■ Exercise prompt ■
According to the blog post on corn and its origins, what share of all calories consumed by humans comes from the three cereal crops that include corn?

■ Given passage ■

Tuesday, September 7, 2010

Unlimited Potential: If This Became Corn...


Note: "Unlimited Potential" posts will focus on the, well, unlimited potential of oaks as a food source for both humans and animals, if only they would receive 1/1,000,000 the breeding and improvement previously reserved only for soil-killing grain crops.
We often hear that the progenitors of corn were grasses that look nothing at all like the corn we know today. Sheesh, you can say that again. Above left: Teosinthe (Zea mays). Above right, just add butter.
The exact origin of corn has been subject to dipute. One theory held that corn was descended from a wild version that subsequently went extinct. Later it was thought that corn is descended from one or more species of teosinthe. More recent research claims that Tripsacom (gamma grass) had a role, and that it has been hybridized with teosinthe.

Corn is one of three cereal crops that account for 1/2 of all calories consumed by humans. Somehow we went from a virtually inedible grass (or grasses) to becoming completely reliant on a mutant (yet, again, tasty with butter) version that arguably* does more damage to our soils and consumes more fossil fuels per lb. produced than any other crop.

* I say arguably because I truly believe this but don't have the time or inclination to actually research it this morning ;-)

■ Data section ■
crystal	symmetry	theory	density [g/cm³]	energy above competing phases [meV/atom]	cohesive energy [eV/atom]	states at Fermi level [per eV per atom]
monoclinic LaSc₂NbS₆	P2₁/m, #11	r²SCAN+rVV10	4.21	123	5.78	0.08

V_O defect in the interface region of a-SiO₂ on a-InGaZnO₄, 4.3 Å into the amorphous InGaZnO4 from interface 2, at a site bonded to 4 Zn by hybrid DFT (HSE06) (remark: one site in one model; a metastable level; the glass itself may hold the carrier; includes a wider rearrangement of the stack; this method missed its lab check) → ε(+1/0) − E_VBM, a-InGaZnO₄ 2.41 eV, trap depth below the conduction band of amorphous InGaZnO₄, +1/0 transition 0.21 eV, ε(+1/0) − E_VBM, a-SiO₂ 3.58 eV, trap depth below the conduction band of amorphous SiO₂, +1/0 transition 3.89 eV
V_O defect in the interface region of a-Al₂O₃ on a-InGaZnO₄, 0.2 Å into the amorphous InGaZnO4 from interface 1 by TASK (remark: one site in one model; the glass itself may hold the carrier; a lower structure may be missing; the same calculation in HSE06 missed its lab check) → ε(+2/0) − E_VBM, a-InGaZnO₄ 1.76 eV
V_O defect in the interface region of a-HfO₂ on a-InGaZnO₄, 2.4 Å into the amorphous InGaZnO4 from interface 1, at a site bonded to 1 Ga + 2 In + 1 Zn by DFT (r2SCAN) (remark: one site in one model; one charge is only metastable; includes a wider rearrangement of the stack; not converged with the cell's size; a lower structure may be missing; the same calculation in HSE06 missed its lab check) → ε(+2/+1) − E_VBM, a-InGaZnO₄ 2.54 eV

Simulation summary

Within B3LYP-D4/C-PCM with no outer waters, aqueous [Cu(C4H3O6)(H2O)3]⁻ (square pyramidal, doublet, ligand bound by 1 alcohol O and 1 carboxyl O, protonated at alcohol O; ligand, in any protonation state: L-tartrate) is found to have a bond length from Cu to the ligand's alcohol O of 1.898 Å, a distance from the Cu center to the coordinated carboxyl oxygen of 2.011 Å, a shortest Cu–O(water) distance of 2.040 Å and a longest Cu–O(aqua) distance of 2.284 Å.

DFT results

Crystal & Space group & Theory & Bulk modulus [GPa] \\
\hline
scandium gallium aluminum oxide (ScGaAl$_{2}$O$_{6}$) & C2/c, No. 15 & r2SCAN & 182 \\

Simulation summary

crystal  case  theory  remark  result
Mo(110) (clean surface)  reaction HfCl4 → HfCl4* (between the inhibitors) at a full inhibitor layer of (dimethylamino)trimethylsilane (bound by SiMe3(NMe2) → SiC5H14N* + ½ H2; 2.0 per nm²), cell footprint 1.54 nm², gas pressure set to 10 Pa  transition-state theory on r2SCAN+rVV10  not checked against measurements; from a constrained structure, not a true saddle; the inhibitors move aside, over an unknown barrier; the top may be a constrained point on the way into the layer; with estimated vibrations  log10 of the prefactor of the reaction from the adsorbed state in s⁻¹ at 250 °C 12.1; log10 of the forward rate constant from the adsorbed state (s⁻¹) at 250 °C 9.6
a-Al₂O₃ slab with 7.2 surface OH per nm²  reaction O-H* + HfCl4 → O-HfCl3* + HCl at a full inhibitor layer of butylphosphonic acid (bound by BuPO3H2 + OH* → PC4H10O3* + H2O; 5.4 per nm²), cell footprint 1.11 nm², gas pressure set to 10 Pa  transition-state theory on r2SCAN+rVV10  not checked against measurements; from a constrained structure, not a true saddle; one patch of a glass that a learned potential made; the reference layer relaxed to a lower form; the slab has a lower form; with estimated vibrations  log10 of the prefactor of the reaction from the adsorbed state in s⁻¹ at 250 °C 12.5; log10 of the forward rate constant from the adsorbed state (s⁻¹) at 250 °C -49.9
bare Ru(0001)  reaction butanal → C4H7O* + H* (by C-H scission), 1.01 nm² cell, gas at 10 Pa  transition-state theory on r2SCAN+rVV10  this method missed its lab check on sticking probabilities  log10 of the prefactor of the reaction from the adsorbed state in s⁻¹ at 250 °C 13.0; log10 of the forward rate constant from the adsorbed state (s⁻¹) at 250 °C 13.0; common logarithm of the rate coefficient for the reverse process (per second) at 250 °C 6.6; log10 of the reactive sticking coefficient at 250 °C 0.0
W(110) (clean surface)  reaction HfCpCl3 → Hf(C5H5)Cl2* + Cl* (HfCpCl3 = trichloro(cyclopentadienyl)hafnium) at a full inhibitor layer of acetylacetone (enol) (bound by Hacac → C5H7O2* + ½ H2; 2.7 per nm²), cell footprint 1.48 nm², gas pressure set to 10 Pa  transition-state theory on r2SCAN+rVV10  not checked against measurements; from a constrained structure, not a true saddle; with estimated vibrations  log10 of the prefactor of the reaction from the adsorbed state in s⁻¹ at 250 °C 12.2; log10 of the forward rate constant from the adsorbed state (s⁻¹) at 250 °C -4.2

■ Written answer ■
1/2 of all calories consumed by humans.